Tag Archive for: content scrapers

If you read many blogs, it is easy to notice how rampant content scraping is. For the lucky few out there who haven’t run into it yet, content scraping is stealing content from a site to display it on someone else’s blog, usually with Adsense ads to make money off of your hard work.

Thankfully for all the bloggers out there, experienced coders have been fighting off these content scrapers for years and they are happy to share their latest tricks to keep their content from appearing on other sites. Given, this battle is similar to the ongoing battles against copyright infringers and hackers, in that while these solutions may work for the moment, scammers and scrapers are already at work to find a way around the defenses.

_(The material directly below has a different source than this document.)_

Computed values

We ran PBE+D4 on the (101) surface plane of theta-Al₂Cu (I4/mcm) (5.6 Å slab) and found that its work function is 4.6 eV. We ran LDA on the (110) surface plane of chromium tetraboride (Immm) (9.7 Å slab) (remark: doubtful) and found that its work function is 5.5 eV. In the lab, PtSn4 (orthorhombic PtSn4, Ccce) shows a work function of 4.7 eV (film, (010) face, photoemission secondary electron cut-off). We ran PBE on the (001) surface plane of PtSn₄ (Ccce) (6.4 Å slab) and found that its work function is 4.2 eV. Experimentally, S (Fddd) has a work function of 5.4 eV. When the (001) surface plane of sulfur (Cmmm) (15.5 Å slab) is calculated with PBE+D3(BJ), the work function is 5.4 eV. In experiments on NiSi (Pnma), the work function is 4.84 eV. When the (001) surface plane of B20 nickel monosilicide (13.4 Å slab) is calculated with PBEsol, the work function is 4.7 eV. When the (010) surface plane of TiMo₂ (P2₁/m) (4.4 Å slab) is calculated with PBEsol, the work function is 4.5 eV. We ran PBE on the (010) surface plane of CoFe (Imma) (7.9 Å slab) and found that its work function is 4.0 eV. We ran PBE on a (001) film of In (about 13 Å thick, with Zn for the outermost In) and found that its work function is 3.9 eV. We ran r2SCAN on the (010) surface of Co4HfZrSi4 (C2/m) (5.5 Å film) and found that its work function is 4.5 eV. We ran WC on the (11-20) surface of CuCrS2 (R3m) (6.9 Å film) and found that its work function is 4.8 eV. We ran PBEsol on the (010) surface plane of ordered Hf₀.₅Zr₀.₅H₂ (C2/m) (7.0 Å slab) and found that its work function is 2.3 eV. We ran r2SCAN on the (110) surface of Ta3Ti (Fm-3m) (9.3 Å film) and found that its work function is 4.8 eV. When a (11-20) film of NbN (about 7 Å thick) is calculated with HSE06 (remark: doubtful: this k-mesh is coarse for a metal), the work function is 4.1 eV. We ran PBE on the (010) surface of CoCuGaAs (Pmn21) (5.8 Å film) and found that its work function is 4.4 eV. We ran r2SCAN on the (111) surface plane of L12 La₃In (Pm3̄m) (8.8 Å slab) and found that its work function is 3.1 eV. We ran PBE+D3(BJ) on the (001) surface of AuCu2Sn (Cmcm) (4.4 Å film) and found that its work function is 4.3 eV.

None-the-less, it is better to put up a fight rather than giving up when it comes to these content bandits. Jean-Baptiste Jung, co-founder of Cats Who Code, has offered snippets you can use in WordPress to help fend off exactly these types of content thieves, each with their own unique solution.

One common way scrapers steal content is by displaying your blog within a frame on their page, with the ads in another frame so that they will always be shown, and thus earn the scrapers money. Jung’s first snippet breaks out of these frames so that your blog covers the entire window, effectively blocking the scraper site from being seen.

The single most frequent content scraper method is to simply use your RSS feed, and display it on their site so that they also get to take advantage of your original (or paid for) images, as well as not using their own bandwidth. To solve this problem, Jung disabled hotlinking to images so that every time someone tries to use your pictures on their site, they instead see an image informing viewers the content is stolen from your website. It is pretty entertaining to see the results he shared from one such website.

Source: Cats Who Code

Source: Cats Who Code

Obviously, most content scrapers are using tools that do all the work for them, and these tools normally steal the title as well as the content of your post. The solution here is a simple snippet that adds a link automatically to your post titles that directs back to your original post.

To get the snippets, you’ll have to head over to Jung’s article, which also offers a couple more solutions to content thiefs. If you haven’t been bothered by scrapers yet, you are either very lucky, or not paying enough attention. The bandits may eventually figure out how to thwart these defenses, but at least your content will be safe for a while.